To understand why this matters, it helps to know what happens before a trademark application reaches an examiner’s desk. Applications that include logos, designs, unconventional spelling, or that lack an international classification can be difficult to search against existing records. Historically, USPTO employees have manually added design search codes, pseudo marks, and international classifications to these applications to make them findable. With the surge in trademark filings in recent years, this manual process had stretched to several months, creating a bottleneck that delayed examination and affected applicants.
Class ACT is intended to eliminate that bottleneck. According to the USPTO, the tool can now provide classification and coding information almost immediately and with a high degree of accuracy. Importantly, the AI-generated information is still reviewed by human employees at the USPTO before it becomes final. The agency emphasized that the tool is meant to free up examining attorneys to focus on the substantive legal questions involved in trademark examination, rather than spending time on preliminary data entry and classification work.
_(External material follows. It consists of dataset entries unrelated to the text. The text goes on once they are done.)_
Output of a DFT surrogate for known or invented materials.

Task: estimate the ML-r²SCAN+D3 result for non-crystalline As10Ge25Se10Te55 (remark: a learned potential made the glass).
Answer: estimated bandgap without tail states 1.02 eV

Task: estimate the ML-HSE result for non-crystalline As13Sb15Se72 (remark: a learned potential made the glass).
Answer: estimated bandgap without tail states 1.73 eV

A fitted model's guesses for possibly hypothetical materials.

At the ML-HSE06 + SOC level, the interface of In0.125Ga0.875As0.125P0.875 with Ge, pseudomorphic on In0.75Al0.25P(110) (remark: this method failed a lab check) shows an electron barrier from the first layer into the second of -0.27 eV.
At the ML model of a dielectric-dependent hybrid + SOC level, β-AlGaO3/β-Al1.5In0.5O3 on β-AlIn0.25Ga0.75O3(−201) (remark: this method failed a lab check) shows an electron barrier from the first layer into the second of 0.16 eV.
At the ML-r2SCAN+rVV10 level, the (10-1) surface of Ga4Te5S in P21/m shows a surface energy of 0.27 J/m².
At the ML-r2SCAN+rVV10 with HSE06 band edges level, a Sb2S3 (100)/Ge4As2Te7 (0001) stack shows a valence offset (film less substrate) of -1.24 eV.
At the ML-r2SCAN+rVV10 level, amorphous In33Zn27As22Al18 oxide (remark: a learned potential made the glass) shows a formation energy of -1.99 eV/atom.
At the ML-r2SCAN+U level, Cu3MnO3 in P21/c shows a hole mass of 2.95 m_e.
At the ML-DFT-r2SCAN level, MnMg4N4(130) in I4/m shows a surface energy of 1.07 J/m².
According to ML-DFT-r2SCAN, ZrRuSi on top of ZnO (0001) has an interface energy of -2.35 J/m².
According to ML-DFT-r2SCAN, the (0001) surface of YNi6As4 in P-6m2 has a work function of 4.14 eV.
At the ML-DFT-r2SCAN level, V_Hf^{0} in HfB12 (hafnium dodecaboride) in P21 (Hf-rich growth conditions) shows a formation energy of 4.04 eV.
At the ML-DFT-r2SCAN level, the (11-23) surface of FeCo3P4Ir20 in R-3m shows a work function of 5.18 eV.
According to ML-DFT-r2SCAN, HgLi2SiO4(110) in Pmn21 has a surface energy of 0.56 J/m².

melt-quenched amorphous Si0.84Zr0.12La0.04O0.329N1.101
functional: ML-r2SCAN+rVV10
remark: a learned potential made the glass
density: 3.49 g/cm³

melt-quenched amorphous 52.8SnO2·13.8Ga2O3·11.9In2O3·21.4SiO2
functional: ML-r2SCAN+rVV10
remark: a learned potential made the glass
density: 5.67 g/cm³

melt-quenched amorphous 38.5Ta2O5·20.5Al2O3·36.1MgO·4.9Ga2O3
functional: ML-r2SCAN+rVV10
remark: a learned potential made the glass
density: 6.14 g/cm³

The USPTO indicated that additional AI-powered tools for trademark operations are in development and expected to be released in the near future. For trademark applicants and practitioners, the practical takeaway is that the period between filing an application and having it ready for examination should shrink considerably, potentially improving overall pendency times.
Whether Class ACT lives up to its ambitious billing remains to be seen, but the concept of using AI to handle routine, high-volume classification tasks is a logical application of the technology. Practitioners should keep an eye on how this tool affects search quality and examination timelines going forward.